Yup. I had pretty much the same problems, except I didn't even get to installing because the requirements put me off.

I just wanted something that sucks less than PHPBB or SMF, you know? But this thing mainly seems more bloated, and the live demos didn't really quite convince me of the "sucks less" part either.

One thing I haven't even been able to test yet, once you have it running, how much is there to configure in order to tone it down? Because if you want to run a forum for pretty much anything but a tech audience, I would like to get rid of all the "dynamic" and "interactive" javascript stuff. Because it really makes it less interactive/dynamic for people on old, low-powered computers. They need basic HTML full page reloads (assuming the HTML is somewhat lean--leaner than PHPBB/SMF preferably :) ).

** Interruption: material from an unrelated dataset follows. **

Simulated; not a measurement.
{"formula": "Ti4Ru5Ge", "space_group": "P4/mmm", "property": "orbital make-up of the electronic states", "method": {"name": "r²SCAN, with Löwdin's projections of the states", "program": "our DFT code", "known_error": "In our tests on 61 crystals, our DFT code and VASP agreed within 0.05 eV on a centre and 1 point on a share nine times in ten, but another choice of orbitals often changes a share by 10 to 60% of itself, and typically moves a centre by 0.1 eV, or by 0.3 for an early metal's d and 0.7 for a metal's p."}, "notes": ["Our DFT code projects the states on free atoms' orbitals, made orthogonal by Löwdin's method, and our own script averages over energy, so counts and shares are approximate.", "A shell's centre is the mean energy of the middle 80% of its filled states, over all its element's atoms, and its marks are the means around their 10% and 90% points. Its count includes its share of the bonds, so a formally empty shell has one too.", "Energies are from the Fermi level, and states are counted down to −12 eV, or −17 for Ti 3d, Ge 4s and Ge 4p. A shell may have gaps between its marks, so its centre is a mean and needn't be a level. Weight in a distant band can pull a mark far out, and the centre too.", "Densities of states are of both spins, and are converged to about 5%, except beside narrow peaks and in dips. Those at the Fermi level are averaged over about 0.1 eV, so beside a steep edge they take in its tail.", "The rest of the states lies in shells that aren't named, such as most elements' outer s, or in no orbital, as between the atoms. Most metals' empty p shells aren't projected on, so their neighbours' counts and shares take in part of that weight."], "values": {"filled_shells": {"Ti 3d": {"electrons_per_atom": 2.7, "centre_eV": -2.82, "lower_mark_eV": -4.6, "upper_mark_eV": -1.0}, "Ru 4d": {"electrons_per_atom": 7.4, "centre_eV": -3.07, "lower_mark_eV": -4.9, "upper_mark_eV": -1.5}, "Ge 4s": {"electrons_per_atom": 1.3, "centre_eV": -10.34, "lower_mark_eV": -12.1, "upper_mark_eV": -5.5}, "Ge 4p": {"electrons_per_atom": 2.7, "centre_eV": -4.93, "lower_mark_eV": -7.8, "upper_mark_eV": -1.8}}, "states_at_the_fermi_level_per_eV_per_atom": 0.16, "mean_states_per_eV_per_atom_in_ranges_from_the_fermi_level": {"−1.5 to 0 eV": 0.48, "−0.3 to 0 eV": 0.16, "0 to 0.3 eV": 0.19, "0 to 1.5 eV": 1.17}, "shares_at_the_fermi_level_percent": {"Ti 3d": 48, "Ru 4d": 30, "Ge 4s": 3, "Ge 4p": 3, "the rest": 17}, "states_at_the_fermi_level_per_eV_per_atom_of_its_element": {"Ti 3d": 0.19, "Ru 4d": 0.095, "Ge 4s": 0.042, "Ge 4p": 0.042}}, "structure": {"cell": {"a": 3.062, "c": 15.163}, "sites": [["Ti", "2g", 0, 0, 0.1009], ["Ti", "2g", 0, 0, 0.3033], ["Ru", "1c", 0.5, 0.5, 0], ["Ru", "2h", 0.5, 0.5, 0.2024], ["Ru", "2h", 0.5, 0.5, 0.404], ["Ge", "1b", 0, 0, 0.5]], "relaxed_in": "r²SCAN", "starting_structure": "a calculated one from the Alexandria database"}, "ground_state": {"method": "r²SCAN", "program": "our DFT code", "energy_above_hull_meV_per_atom": 67, "magnetic_order": "none"}, "notes_on_the_results": {"notes": ["Within 1.5 eV of the Fermi level the density of states, per eV and atom and averaged over about 0.1 eV, is highest (2.10) at +1.20 eV. Within 1.5 eV of the Fermi level it is lowest (0.15) at −0.10 eV."]}, "run_times": {"this_property": ["Our DFT code, r²SCAN single point with density of states (10 atoms, 432 k-points, 2,205-point k-mesh for the density of states): 15 s on 16 vCPUs (AMD EPYC)."]}}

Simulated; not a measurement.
{"formula": "CsIO3", "space_group": "Pmn2_1", "property": "electronic permittivity and Born charges", "method": {"name": "HSE06 perturbation theory, with the ions held, on the structure from r²SCAN", "program": "dft", "known_error": "In our tests of HSE06 on 19 crystals without moments, the electronic permittivity was typically 2% from the measured one, and at worst 35% too low."}, "notes": ["The indices and the reflectance, at normal incidence, hold well below the gap and above the vibrations, and the polarisability is by Clausius and Mossotti's relation. A single permittivity is a mean over directions, and the single index and the reflectance follow from the mean electronic permittivity. The principal indices are listed lowest first, and the birefringence is their spread.", "Tensors have x along a and y in the plane of a and b, and a Born tensor is that of the atom at its site's listed position, with a row for each direction of the field. An element's sites are numbered in the structure's order.", "The structure's stability wasn't tested in HSE06.", "The values leave out spin–orbit coupling.", "The remaining notes are on the crystal's structure and ground state.", "The gap in r²SCAN is typically 20 to 30% too narrow, by our tests."], "structure": {"cell": {"a": 6.644, "b": 4.676, "c": 6.636}, "sites": [["Cs", "2a", 0, 0.0041, 0], ["I", "2a", 0, 0.522, 0.4829], ["O", "2a", 0, 0.9066, 0.5185], ["O", "4b", 0.2095, 0.4865, 0.3095]], "relaxed_in": "r²SCAN", "starting_structure": "a calculated one from the Materials Project"}, "values": {"electronic_permittivity": 3.07, "refractive_index": 1.75, "principal_refractive_indices": [1.713, 1.754, 1.787], "birefringence": 0.074, "reflectance_below_the_gap": 0.075, "electronic_polarisability_Å3_per_formula_unit": 10.0, "electronic_permittivity_tensor": [[3.19, 0, 0], [0, 3.08, 0], [0, 0, 2.93]], "born_charges_e": [{"site": "Cs", "mean": 1.36, "tensor": [[1.38, 0, 0], [0, 1.35, 0.11], [0, 0.05, 1.34]]}, {"site": "I", "mean": 3.24, "tensor": [[3.64, 0, 0], [0, 3.29, 0.38], [0, 0.6, 2.79]]}, {"site": "O1", "mean": -1.54, "tensor": [[-1.02, 0, 0], [0, -2.5, 0.01], [0, -0.65, -1.09]]}, {"site": "O2", "mean": -1.53, "tensor": [[-2.0, 0.05, 0.92], [0.31, -1.07, -0.25], [0.48, -0.01, -1.52]]}]}, "ground_state": {"method": "r²SCAN", "program": "dft", "energy_above_hull_meV_per_atom": 0, "magnetic_order": "none"}, "run_times": {"this_property": ["HSE06 single point (10 atoms, 3×3×3 k-mesh): 9 s on 16 vCPUs (AMD EPYC).", "HSE06 DFPT permittivity and Born charges with their ground state (10 atoms, 3×3×3 k-mesh, further k-points of its own for the field's response): 1.7 min on 16 vCPUs (AMD EPYC).", "Together these used 30 vCPU-minutes."]}}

Because the unique thing about forums, that still gives them relevance in the 2010s, is that you can gather a community with extremely specialized niche knowledge. If the person who knows everything about, I dunno, stained glass dyes, psychogeography or uh Sumerian breakfast recipes, just happens to have a really old machine you don't tell them to upgrade or suck it, because he or she may be one of the only people in the world with the particular expert niche-in-niche knowledge that brings invaluable quality to the forum, much more than having a shiny slick UI that looks buttersmooth on a new laptop.


> Is anyone using it, like at all, except discourse?

Ubuntu: http://discourse.ubuntu.com/ Rust (I think): https://users.rust-lang.org/

It's pretty big in the Ember community for obvious reasons.

Outside of nerd-land, however, it doesn't appear to have taken off particularly.

I lost too much of my adolescence to PHPBB and the like to truly hate it.


I tried Discourse for Cachet, but I just couldn't settle with it.